Your goal:
Among the entries, find the lines with the string "PBEsol" and copy them.

(Dataset items)
= Beginning of Section =

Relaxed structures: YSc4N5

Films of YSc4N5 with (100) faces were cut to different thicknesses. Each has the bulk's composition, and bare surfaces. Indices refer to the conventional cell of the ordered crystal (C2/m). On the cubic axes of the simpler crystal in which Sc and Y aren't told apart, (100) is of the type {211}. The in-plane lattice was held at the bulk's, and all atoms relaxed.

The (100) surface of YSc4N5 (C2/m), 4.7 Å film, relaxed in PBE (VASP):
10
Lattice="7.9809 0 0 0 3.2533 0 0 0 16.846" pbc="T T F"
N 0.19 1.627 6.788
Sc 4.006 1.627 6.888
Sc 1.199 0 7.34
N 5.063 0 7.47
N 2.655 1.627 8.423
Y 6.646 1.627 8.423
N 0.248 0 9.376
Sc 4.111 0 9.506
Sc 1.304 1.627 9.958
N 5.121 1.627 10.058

= End of Section =
= Beginning of Section =

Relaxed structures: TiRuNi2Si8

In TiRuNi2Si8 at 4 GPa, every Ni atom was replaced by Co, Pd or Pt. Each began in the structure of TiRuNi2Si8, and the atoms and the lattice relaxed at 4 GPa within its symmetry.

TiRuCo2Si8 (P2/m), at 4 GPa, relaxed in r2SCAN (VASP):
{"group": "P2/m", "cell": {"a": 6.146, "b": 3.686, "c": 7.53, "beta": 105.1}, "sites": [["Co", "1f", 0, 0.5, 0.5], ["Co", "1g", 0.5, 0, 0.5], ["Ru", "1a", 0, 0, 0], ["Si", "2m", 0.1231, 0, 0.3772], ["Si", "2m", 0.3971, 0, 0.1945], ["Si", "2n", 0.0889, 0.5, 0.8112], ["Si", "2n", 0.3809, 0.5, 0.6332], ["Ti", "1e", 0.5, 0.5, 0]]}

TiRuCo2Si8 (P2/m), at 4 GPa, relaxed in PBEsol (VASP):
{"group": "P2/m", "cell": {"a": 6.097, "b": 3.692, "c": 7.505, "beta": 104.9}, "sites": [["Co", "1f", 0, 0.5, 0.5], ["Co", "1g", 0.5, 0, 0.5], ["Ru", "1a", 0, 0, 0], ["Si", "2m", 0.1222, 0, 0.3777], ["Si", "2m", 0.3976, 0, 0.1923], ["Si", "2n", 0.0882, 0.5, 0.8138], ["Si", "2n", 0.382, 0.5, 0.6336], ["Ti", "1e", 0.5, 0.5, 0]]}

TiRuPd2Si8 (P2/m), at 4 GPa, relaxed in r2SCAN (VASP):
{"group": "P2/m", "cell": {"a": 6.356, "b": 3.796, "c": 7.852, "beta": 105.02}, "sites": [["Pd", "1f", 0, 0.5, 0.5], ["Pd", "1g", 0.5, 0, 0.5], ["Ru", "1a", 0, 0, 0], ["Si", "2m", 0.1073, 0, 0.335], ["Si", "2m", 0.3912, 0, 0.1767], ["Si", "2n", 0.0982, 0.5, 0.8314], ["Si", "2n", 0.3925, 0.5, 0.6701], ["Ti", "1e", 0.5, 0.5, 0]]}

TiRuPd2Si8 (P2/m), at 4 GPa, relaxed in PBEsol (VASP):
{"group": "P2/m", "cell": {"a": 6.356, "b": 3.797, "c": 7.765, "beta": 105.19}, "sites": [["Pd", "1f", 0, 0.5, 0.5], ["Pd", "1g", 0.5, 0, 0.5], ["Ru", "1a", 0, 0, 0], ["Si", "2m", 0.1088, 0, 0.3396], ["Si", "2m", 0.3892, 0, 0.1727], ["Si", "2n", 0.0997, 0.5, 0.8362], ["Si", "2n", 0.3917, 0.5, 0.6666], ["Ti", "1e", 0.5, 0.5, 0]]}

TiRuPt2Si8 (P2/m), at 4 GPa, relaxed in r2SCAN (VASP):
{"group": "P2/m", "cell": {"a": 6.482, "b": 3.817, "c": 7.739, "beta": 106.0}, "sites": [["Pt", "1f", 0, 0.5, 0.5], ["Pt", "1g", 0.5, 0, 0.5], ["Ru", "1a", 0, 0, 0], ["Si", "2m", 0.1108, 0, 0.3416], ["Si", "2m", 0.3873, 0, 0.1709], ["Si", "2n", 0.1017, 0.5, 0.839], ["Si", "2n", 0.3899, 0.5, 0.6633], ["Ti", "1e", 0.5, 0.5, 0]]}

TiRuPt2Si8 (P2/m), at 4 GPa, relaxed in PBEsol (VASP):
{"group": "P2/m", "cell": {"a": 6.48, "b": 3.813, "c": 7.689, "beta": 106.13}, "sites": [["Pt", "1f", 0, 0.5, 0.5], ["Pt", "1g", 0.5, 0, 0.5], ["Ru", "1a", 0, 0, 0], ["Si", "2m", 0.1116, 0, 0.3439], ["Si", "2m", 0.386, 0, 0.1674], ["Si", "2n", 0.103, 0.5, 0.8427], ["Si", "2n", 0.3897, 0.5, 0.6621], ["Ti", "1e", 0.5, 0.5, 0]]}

= End of Section =
= Beginning of Section =

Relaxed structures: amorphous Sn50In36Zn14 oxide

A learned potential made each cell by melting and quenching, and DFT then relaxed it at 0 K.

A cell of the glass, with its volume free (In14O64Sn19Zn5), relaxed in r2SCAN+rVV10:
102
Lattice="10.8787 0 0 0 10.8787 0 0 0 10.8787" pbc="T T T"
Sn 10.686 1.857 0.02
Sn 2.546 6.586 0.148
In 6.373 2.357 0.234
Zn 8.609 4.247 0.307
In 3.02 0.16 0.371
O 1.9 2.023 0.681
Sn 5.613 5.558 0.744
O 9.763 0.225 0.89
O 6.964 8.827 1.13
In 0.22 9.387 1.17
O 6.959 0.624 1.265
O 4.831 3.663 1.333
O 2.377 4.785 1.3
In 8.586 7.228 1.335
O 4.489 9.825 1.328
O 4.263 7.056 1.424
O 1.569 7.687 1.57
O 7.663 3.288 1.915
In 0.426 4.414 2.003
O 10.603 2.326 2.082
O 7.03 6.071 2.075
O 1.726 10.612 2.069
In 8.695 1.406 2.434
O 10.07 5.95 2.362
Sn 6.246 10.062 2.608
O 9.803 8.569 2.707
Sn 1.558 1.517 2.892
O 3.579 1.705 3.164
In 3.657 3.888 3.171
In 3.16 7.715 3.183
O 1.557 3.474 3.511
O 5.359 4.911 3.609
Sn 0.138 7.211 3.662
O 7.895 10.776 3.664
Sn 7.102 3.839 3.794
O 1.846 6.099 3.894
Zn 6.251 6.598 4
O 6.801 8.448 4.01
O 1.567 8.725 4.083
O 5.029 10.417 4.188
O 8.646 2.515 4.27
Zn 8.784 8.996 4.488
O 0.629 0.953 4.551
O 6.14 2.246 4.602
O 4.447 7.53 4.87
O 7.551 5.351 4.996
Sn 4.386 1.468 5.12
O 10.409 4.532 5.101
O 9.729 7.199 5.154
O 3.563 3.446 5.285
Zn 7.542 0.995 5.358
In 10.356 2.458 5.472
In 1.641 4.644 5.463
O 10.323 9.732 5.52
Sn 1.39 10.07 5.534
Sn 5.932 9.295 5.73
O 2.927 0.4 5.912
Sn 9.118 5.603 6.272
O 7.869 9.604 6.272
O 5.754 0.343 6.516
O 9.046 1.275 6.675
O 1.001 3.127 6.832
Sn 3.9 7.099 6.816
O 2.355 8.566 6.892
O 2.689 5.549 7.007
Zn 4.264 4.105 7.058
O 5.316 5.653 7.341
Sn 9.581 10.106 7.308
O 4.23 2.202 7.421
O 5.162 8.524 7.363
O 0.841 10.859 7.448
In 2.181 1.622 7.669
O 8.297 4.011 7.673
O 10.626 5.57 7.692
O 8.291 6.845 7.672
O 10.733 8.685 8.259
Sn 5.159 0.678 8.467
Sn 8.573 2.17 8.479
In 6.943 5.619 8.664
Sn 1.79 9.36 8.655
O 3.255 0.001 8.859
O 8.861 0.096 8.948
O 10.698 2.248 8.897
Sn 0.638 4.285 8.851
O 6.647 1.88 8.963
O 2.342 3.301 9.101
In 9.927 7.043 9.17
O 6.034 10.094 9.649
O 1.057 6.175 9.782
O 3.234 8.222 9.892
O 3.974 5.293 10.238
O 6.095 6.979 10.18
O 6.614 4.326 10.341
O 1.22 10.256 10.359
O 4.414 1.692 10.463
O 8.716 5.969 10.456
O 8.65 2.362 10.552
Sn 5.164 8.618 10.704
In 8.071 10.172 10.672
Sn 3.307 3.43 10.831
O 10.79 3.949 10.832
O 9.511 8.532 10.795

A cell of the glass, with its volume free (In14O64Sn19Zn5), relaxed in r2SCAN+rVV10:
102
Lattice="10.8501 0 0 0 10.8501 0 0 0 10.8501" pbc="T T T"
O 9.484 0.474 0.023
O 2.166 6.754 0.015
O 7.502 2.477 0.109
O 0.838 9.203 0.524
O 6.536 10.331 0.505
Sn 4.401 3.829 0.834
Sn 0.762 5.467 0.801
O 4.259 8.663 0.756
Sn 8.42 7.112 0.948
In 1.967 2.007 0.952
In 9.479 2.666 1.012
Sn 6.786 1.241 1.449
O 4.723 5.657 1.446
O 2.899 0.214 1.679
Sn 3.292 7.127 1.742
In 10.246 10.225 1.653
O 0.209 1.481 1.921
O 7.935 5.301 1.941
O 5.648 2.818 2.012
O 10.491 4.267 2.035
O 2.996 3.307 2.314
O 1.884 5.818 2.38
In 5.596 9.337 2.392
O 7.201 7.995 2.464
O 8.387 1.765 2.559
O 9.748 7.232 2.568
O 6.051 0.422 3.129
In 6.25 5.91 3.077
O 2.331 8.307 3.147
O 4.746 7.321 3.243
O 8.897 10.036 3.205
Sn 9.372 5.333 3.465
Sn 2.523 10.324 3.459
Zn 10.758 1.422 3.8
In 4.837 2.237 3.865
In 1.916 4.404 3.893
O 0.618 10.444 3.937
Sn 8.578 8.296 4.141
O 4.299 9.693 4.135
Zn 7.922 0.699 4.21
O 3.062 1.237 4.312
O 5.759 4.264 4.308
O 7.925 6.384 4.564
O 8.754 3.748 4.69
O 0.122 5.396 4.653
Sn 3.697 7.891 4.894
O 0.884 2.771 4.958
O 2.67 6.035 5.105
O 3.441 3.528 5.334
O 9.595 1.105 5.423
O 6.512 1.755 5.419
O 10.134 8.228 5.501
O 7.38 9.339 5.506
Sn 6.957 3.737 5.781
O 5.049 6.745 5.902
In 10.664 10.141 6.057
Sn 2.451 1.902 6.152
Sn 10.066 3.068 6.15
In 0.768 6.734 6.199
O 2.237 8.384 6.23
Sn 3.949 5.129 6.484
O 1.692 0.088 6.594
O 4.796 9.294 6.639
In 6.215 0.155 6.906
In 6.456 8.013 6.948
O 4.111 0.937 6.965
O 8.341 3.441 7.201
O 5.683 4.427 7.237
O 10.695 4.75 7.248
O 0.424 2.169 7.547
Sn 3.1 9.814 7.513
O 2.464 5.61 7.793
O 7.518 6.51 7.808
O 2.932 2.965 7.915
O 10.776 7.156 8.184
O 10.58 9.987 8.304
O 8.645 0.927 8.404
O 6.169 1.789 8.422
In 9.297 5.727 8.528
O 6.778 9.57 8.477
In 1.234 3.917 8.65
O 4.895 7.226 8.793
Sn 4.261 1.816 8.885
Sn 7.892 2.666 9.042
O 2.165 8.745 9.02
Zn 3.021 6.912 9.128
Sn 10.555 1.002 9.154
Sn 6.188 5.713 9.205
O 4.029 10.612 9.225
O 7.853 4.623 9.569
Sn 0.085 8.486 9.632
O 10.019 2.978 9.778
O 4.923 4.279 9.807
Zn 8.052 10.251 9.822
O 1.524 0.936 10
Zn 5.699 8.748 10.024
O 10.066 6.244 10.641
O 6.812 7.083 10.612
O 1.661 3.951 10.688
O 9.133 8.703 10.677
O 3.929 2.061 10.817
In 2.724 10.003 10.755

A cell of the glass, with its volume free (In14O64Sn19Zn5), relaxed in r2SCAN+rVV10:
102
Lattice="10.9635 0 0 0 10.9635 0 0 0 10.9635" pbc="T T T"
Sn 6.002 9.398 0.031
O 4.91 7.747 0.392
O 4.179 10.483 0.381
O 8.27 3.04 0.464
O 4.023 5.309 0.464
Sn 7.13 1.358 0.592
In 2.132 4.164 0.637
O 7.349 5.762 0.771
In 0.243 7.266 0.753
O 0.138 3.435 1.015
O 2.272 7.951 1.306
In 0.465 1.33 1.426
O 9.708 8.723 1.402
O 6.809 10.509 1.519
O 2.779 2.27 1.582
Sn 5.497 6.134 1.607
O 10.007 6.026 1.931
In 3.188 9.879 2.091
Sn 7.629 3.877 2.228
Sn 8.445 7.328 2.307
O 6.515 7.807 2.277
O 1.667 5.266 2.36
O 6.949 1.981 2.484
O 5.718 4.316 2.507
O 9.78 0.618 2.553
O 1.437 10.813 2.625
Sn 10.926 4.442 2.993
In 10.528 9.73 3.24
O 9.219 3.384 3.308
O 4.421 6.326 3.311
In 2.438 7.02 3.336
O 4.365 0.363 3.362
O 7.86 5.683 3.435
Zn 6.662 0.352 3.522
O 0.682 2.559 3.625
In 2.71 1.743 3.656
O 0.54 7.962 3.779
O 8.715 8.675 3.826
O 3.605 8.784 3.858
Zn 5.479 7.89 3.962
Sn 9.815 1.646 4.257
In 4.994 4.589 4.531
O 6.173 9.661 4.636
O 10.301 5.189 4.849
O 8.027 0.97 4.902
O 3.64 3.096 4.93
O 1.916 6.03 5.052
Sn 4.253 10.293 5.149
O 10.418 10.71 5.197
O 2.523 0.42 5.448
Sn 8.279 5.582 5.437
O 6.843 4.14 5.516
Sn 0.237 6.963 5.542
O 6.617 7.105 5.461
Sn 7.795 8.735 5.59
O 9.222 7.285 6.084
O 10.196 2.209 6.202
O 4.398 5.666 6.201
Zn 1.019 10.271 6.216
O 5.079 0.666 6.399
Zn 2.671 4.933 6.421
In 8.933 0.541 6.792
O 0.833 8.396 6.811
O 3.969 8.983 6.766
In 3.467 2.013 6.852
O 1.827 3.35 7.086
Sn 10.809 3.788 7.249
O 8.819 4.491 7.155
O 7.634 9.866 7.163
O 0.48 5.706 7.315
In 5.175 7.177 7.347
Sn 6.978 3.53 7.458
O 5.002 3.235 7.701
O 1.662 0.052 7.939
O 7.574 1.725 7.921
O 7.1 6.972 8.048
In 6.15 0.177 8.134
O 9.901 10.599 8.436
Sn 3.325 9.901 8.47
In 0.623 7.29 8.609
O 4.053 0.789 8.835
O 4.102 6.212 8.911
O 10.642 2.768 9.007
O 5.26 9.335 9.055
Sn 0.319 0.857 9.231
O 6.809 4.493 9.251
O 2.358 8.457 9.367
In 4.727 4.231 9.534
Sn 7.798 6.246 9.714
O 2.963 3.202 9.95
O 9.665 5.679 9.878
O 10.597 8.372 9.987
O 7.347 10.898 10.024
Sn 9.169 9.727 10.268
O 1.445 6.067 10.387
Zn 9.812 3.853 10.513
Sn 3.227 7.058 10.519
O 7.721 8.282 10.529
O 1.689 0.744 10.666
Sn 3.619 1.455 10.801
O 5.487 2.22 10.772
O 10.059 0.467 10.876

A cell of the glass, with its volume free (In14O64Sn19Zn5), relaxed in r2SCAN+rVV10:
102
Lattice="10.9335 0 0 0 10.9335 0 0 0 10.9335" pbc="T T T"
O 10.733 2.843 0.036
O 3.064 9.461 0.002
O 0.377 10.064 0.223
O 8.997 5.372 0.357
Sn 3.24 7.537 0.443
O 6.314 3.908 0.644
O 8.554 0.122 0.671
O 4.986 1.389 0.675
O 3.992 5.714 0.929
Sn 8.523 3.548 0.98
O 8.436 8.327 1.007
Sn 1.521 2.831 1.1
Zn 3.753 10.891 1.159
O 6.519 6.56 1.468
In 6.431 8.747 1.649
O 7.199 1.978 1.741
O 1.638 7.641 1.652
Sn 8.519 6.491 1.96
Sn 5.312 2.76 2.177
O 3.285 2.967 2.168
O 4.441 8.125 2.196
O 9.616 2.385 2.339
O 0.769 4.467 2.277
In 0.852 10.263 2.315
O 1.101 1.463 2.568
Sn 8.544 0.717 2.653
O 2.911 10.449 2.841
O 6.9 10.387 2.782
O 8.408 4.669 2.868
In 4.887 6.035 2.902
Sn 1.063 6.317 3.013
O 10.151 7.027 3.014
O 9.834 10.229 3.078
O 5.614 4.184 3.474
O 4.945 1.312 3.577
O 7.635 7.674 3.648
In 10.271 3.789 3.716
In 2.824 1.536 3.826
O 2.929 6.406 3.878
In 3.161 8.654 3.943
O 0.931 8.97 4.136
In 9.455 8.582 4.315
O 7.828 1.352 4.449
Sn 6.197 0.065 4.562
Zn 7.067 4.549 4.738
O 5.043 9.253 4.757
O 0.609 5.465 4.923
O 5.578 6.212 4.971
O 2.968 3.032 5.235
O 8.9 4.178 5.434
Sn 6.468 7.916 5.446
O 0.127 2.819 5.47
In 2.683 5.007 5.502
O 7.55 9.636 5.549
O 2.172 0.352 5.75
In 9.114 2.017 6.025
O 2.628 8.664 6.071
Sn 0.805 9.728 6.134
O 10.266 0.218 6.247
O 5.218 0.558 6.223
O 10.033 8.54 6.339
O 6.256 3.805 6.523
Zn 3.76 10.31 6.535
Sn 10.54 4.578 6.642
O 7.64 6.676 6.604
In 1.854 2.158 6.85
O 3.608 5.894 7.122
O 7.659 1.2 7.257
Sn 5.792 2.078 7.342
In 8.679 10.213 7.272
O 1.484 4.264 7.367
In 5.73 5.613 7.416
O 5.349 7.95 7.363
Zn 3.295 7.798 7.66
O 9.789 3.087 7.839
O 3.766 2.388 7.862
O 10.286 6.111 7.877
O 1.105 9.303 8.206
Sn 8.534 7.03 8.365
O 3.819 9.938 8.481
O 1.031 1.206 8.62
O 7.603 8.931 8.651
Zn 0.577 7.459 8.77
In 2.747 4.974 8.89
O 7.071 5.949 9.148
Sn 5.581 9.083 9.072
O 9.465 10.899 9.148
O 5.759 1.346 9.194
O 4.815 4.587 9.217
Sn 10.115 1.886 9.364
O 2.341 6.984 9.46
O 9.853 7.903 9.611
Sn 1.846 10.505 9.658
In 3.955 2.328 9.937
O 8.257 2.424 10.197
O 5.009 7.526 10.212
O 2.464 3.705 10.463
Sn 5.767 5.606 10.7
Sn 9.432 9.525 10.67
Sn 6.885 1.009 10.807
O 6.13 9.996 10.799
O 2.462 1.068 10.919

= End of Section =

Answer below:
TiRuCo2Si8 (P2/m), at 4 GPa, relaxed in PBEsol (VASP):
TiRuPd2Si8 (P2/m), at 4 GPa, relaxed in PBEsol (VASP):
TiRuPt2Si8 (P2/m), at 4 GPa, relaxed in PBEsol (VASP):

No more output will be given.